Saturday, bright and early for West Coast folks, begins the 35-game FBS bowl season, with the New Mexico Bowl between Arizona and Nevada at 10 a.m. (Pacific).
In wading through a preview of the bowls the past couple of weeks, one thing stuck out to me — the number of bowl programs that either have a coach who has (a) left, (b) been fired, or (c) agreed to a new position but will continue coaching his team through the bowl.

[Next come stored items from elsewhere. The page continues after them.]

DFT results

Formula	Space group	Case	Theory	Remark	Result	measured
tetragonal cesium chromium telluride (Cs₄CrTe₄)	#121	(110) surface, 15.9 Å film	BEEF-vdW	-	largest spin moment on one atom 2.389 μB	-
monoclinic Al₁₀Ga₂SiAs₅Sb₆	#8	close pair	r2SCAN meta-GGA	-	calculated widest gap near the Fermi level 0.708 eV; calculated gap between filled and empty levels 0.000 eV	-
orthorhombic gallium aluminum arsenide (Ga₃Al₄As₇)	#44	neutral arsenic on the aluminum site (As_Al) (site 1 of 2), 28-atom cell, from the pure elements	DFT (PBEsol)	-	formation energy 2.22 eV	-
orthorhombic cesium bismuth fluoride (CsBi₂F₇)	#65	(100) surface, 14.5 Å film	DFT (PBEsol)	-	surface energy 0.25 J/m2	-
zincblende cadmium sulfide	-	tellurium-for-sulfur substitution (Te_S), 1 in 16	BEEF-vdW	-	calculated widest gap near the Fermi level 0.965 eV; calculated gap between filled and empty levels 0.965 eV	undoped CdS (cubic, F-43m): band gap = 2.41 eV
cubic Pt₇Cu intermetallic	#225	aluminum-for-copper substitution (Al_Cu), 1 in 4	r2SCAN+SOC	doubtful	substitution energy -2.29 eV	-
triclinic CuAg₂AsO₄	#1	-	TPSSh	-	calculated widest gap near the Fermi level 0.768 eV; calculated gap between filled and empty levels 0.768 eV	-
tetragonal BaCoGa₆ intermetallic	#123	-	WC	-	density of states within about 0.4 eV of the Fermi level 0.517 states/eV per atom	-
tetragonal indium selenide (In₂Se₅)	#87	-	DFT (PBEsol)	-	bulk modulus 24 GPa	-
monoclinic copper iridium sulfide (CuIrS₂)	#11	titanium-for-iridium substitution (Ti_Ir), 1 in 8	SevenNet-0 (machine-learned potential)	-	substitution energy -2.40 eV	-
Ga3PAsSb	P21	-	HSE06 hybrid DFT	-	calculated widest gap near the Fermi level 1.030 eV; calculated gap between filled and empty levels 1.030 eV	-
Au2Ag7	P-31m	-	HISS	-	volume 17.6 Å³/atom	-
rhombohedral ordered Ba₀.₅Sr₀.₅Te(112̄0) surface	#160	11.7 Å film	DFT (PBEsol)	-	ionization potential 4.10 eV	-
monoclinic barium pyrovanadate(110) surface	#12	12.3 Å film	HSE06 hybrid DFT	-	calculated band gap 5.10 eV	bulk Ba2V2O7 (P-1): band gap = 3.09 eV (powder, UV-visible absorption edge)
monoclinic Co₅Al₆ intermetallic	#12	nickel-for-cobalt substitution (Ni_Co) (14-fold site), 1 in 15	HSE06 hybrid DFT	-	substitution energy -0.37 eV	-
rhombohedral Pt₂AgCu₄ intermetallic	#160	(112̄0) surface, 4.0 Å film	HSE06 hybrid DFT	-	density of states within about 0.2 eV of the Fermi level 0.417 states/eV per atom	-
orthorhombic tantalum iron silicide (TaFeSi)	#62	-	r2SCAN meta-GGA	-	density of states within about 0.4 eV of the Fermi level 0.638 states/eV per atom	-
InAl6P4As3	R3m	neutral H interstitial, 42-atom cell, from the pure elements	DFT-LDA	doubtful: it includes the strain energy of another functional's geometry	formation energy 1.47 eV	-
monoclinic tin zirconium selenide (Sn₂Zr₃Se₈)	#12	-	PET-OMAD-S (machine-learned potential)	-	bulk modulus 43 GPa	-
Mn2Co5Ni	Cmmm	Cu substituting for Mn, 1 in 8	DFT (PBEsol)	doubtful	lattice constant a 6.938 Å; lattice constant b 6.923 Å; lattice constant c 3.459 Å; mean distance from the doped site to its 12 nearest neighbours 2.465 Å; change in volume per atom 1.453 %	-
orthorhombic RuRhAl₁₂ intermetallic	#38	neutral aluminum vacancy (V_Al) (next to 9 Al and 2 Ru), 28-atom cell, from the pure elements	DFT (PBEsol)	-	formation energy 1.03 eV	-
WC-type MoN	P-6m2	Sb substituting for Mo, 25% Sb	PBEsol+DMFT	-	largest lasting moment of a d shell in the paramagnet 0.105 μB; largest instantaneous moment of a d shell 1.691 μB	-
Pb2SeTe	Pmmn	(100) surface, 8.8 Å film	DFT (PBEsol)	-	electron affinity 3.89 eV	-
trigonal NaRbTeBr₆	#149	-	DFT (PBEsol)	-	volume 38.2 Å³/atom	-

I won’t try to parse all those differences, but I counted no fewer than 10 programs in which there’s a change at the top. They are:
— Western Kentucky
— San Jose State
— Texas Tech
— NC State
— Northern Illinois
— Kent State
— Arkansas State
Can’t tell you if that’s any kind of record, but I’ve got to believe it ranks up there with any other year of coaching transition affecting the bowls. And the fact that two of the programs — North Carolina State and Purdue — that aren’t elite both canned their coaches, Tom O’Brien and Danny Hope, respectively, tells you a couple of things. Because of the bloated number of bowls out there, making one isn’t the Holy Grail, the job-saver, that it used to be, and the pressure to win is getting truly oppressive (just ask Jon Embree, out after two years at Colorado, despite the fact he’s an alumnus).
USA Today, which does a great job chronicling trends like coaching salaries, had a couple of worthwhile pieces in recent days, one noting that schools making staff changes this year may be on the hook for a combined $50 million in buyouts, another detailing the salaries of bowl directors who are heading tax-exempt organizations and making big bucks. At the same time, says the newspaper, schools and conferences combined last year to pay the bowls a combined $20.9 million for unsold tickets as part of their bowl commitment.
If you think the game has lost its way a bit, you’re probably not alone.